If you are running a blog that has much of a presence on the search engines then you will almost certainly be popular with spammers. And with loads of automated comment spam hitting you, what can you do to protect your blog?

The onion approach
As with any form of computer security I like to approach spam filters like an onion. You peel your way through one layer of protection only to find another layer protecting the insides. And that is how my spam protection works on my blogs – the spammer might get through one layer of protection, but then has to get through the next level.

How spammers work
To best protect ourselves from spammers we must understand how spammers work. Some will go around different blogs manually submitting comments. However, a lot of these will be quite good comments and useful to your blog. There is a very fine line here between good comments and spam.

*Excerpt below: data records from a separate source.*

Na3Y2TeS4 (P21/m) was studied in ML-r²SCAN+rVV10 (remark: without LO-TO splitting), where its highest phonon wavenumber at q = 0 (without LO–TO splitting) equals 308 cm-1.

MnY(PO4)2 (I-4) was studied in ML-DFT (r2SCAN) (remark: without LO-TO splitting), where its highest phonon wavenumber at q = 0 (without LO–TO splitting) equals 1071 cm-1.

a-Si-La-B-O-N (cation ratio Si:La:B = 80:12:8, N/(N+O) = 0.71) was studied in ML-r²SCAN+rVV10 (remark: a learned potential made the glass), where its formation energy equals -1.65 eV per atom.

Within ML-r²SCAN+rVV10, SrCuScTe2Se (Cmcm) is found to have a bulk modulus B0 of 53 GPa.

A Li_i center in TeO2 (Pbca) was studied in ML-r²SCAN+rVV10 with HSE06 band edges (remark: further charges may be stable), where its E(1+/0) - E_VBM equals 2.97 eV.

Within ML-r²SCAN+rVV10, La4Sc2TlPS2 (R3m) is found to have an E_f of -1.41 eV per atom.

Within ML-DFT (r2SCAN), AgBi(SO4)2 (I-4) is found to have an εs of 32.9.

Within ML-DFT (r2SCAN), Co12RhSeS3 (P-3m1) is found to have an E_f of -0.07 eV per atom.

Within ML-DFT (r2SCAN), Mg5Pt4Ag (P4/mmm) is found to have a predicted band-gap energy of 0.00 eV.

R-3c Fe2O3(0001) on Pbca ZnAs(010) was studied in ML-r²SCAN+rVV10 with HSE06 band edges, where its valence-band offset (film minus the substrate) equals -1.96 eV.

CsRb2TaH4S4 (Pm) was studied in ML-r²SCAN+rVV10, where its predicted band-gap energy equals 3.15 eV.

Sr2SnBiP (P21/m) was studied in ML-r²SCAN and r²SCAN+rVV10, where its electronic dielectric constant equals 11.1.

A fitted model's guesses for real and hypothetical materials (not simulated directly):

Mn$_3$Al$_4$InRe$_3$SnF$_{24}$ in No. 149, at a temperature of 300 K by ML-r2SCAN+U => lattice thermal conductivity in 100 nm grains 0.92 W/(m K)
Li2Sb2(P2O7)3 in P63/m by ML-r²SCAN => hole mass (along c) 6.8 m_e
IrTiRh in No. 129 by ML-r²SCAN => Poisson ratio 0.318
ScInHfFe in No. 99 by ML-r²SCAN => spin polarisation at Fermi level 4 %
AgNiPd$_6$ in No. 123 by ML-r²SCAN => mean interband ε2 from 800 to 2500 nm 47.3
Dy$_8$TeP$_2$Se$_4$S in No. 123 by ML-r2SCAN+rVV10 => least unscreened plasma energy over polarisations 2.85 eV
Be$_2$Ti$_3$O$_8$ in No. 12, (110) face by ML-r²SCAN => estimated gap at face 2.61 eV
C$_{12}$H$_{12}$BIN$_8$Pb in No. 2 by ML-r2SCAN+rVV10 and r2SCAN => highest polar longitudinal frequency 3320 cm-1
PdCrTiO$_6$ in No. 102 by ML-r²SCAN => Debye temperature 628 K
Co6Pt5Ge in Immm by ML-r²SCAN => absorption of a small sphere in water (700 to 1350 nm) 3.89 μm²/μm³
CeVO$_4$F in No. 62 by ML-HSE06 => reflectance below the gap 0.122
Ba$_2$InUS$_6$ in No. 31 by ML-r2SCAN+rVV10 and r2SCAN => highest polar longitudinal frequency 381 cm-1
Ba$_4$Cr$_3$O$_7$(BO$_3$) in No. 38, at a temperature of 300 K by ML-r2SCAN+U => median speed (heat carriers) 2.75 km/s
Mg9V2O12 in C2/m by ML-r2SCAN+U => distance to the next valence band of its spin 0.021 eV
P3$_2$21 SiO$_2$ (01-11) with a R-3m NaHoS$_2$ (10-14) overlayer by ML-r2SCAN+rVV10 with HSE06 band edges (remark: 4f levels left out) => conduction offset (film less substrate) -2.04 eV
Zr$_2$Sc$_4$CuAg$_3$Rh$_2$ in No. 63 by ML-r²SCAN => states at Fermi level 0.69 per eV per atom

Then there are the robot spammers. These trawl the internet looking for blogs to comment on. They grab your comment form and start automatically submitting automated rubbish to your blog. Because they are automated they can submit thousands of worthless comments, but they are the easiest to trap.

Level 1 – stop them at source
Stopping spammers with a Captcha form can be an effective tool, however it is a distraction to genuine comment leavers and some spammers can now beat Captcha forms. So for my blogs I have installed WP Captcha Free. It is a great little plugin, with a hidden effect. Rather than offering a Captcha it puts an encoded timestamp on the comment submission form. When the form is submitted the timestamp is checked. If the form is too old, the comment is ignored.

Implementing this plugin drastically reduced the automated comment spam in many of my blogs, it really does work a treat!

Level 2 – stop those that are submitted
Where would we be without Akismet? It is so good that it is included now as part of WordPress. Those automated spam robots on their first visit (which will get through WP Captcha Free) and manually submitted spam should be caught on this level. Without it, our blogs would be full of comment spam.

Level 3 – a manual check
The reason I looked at WP Captcha Free is that Akismet is not 100% reliable. Spam is missed and allowed through, whilst good comments risk being accidentally marked as spam. So our third and final level of spam protection is just a quick manual check. Look through your Pending and Spam comments lists and confirm each comment is where it should be. Make any corrections (after all, marking a Pending comment as Spam can help teach Akismet more tricks) and then empty the spam folder.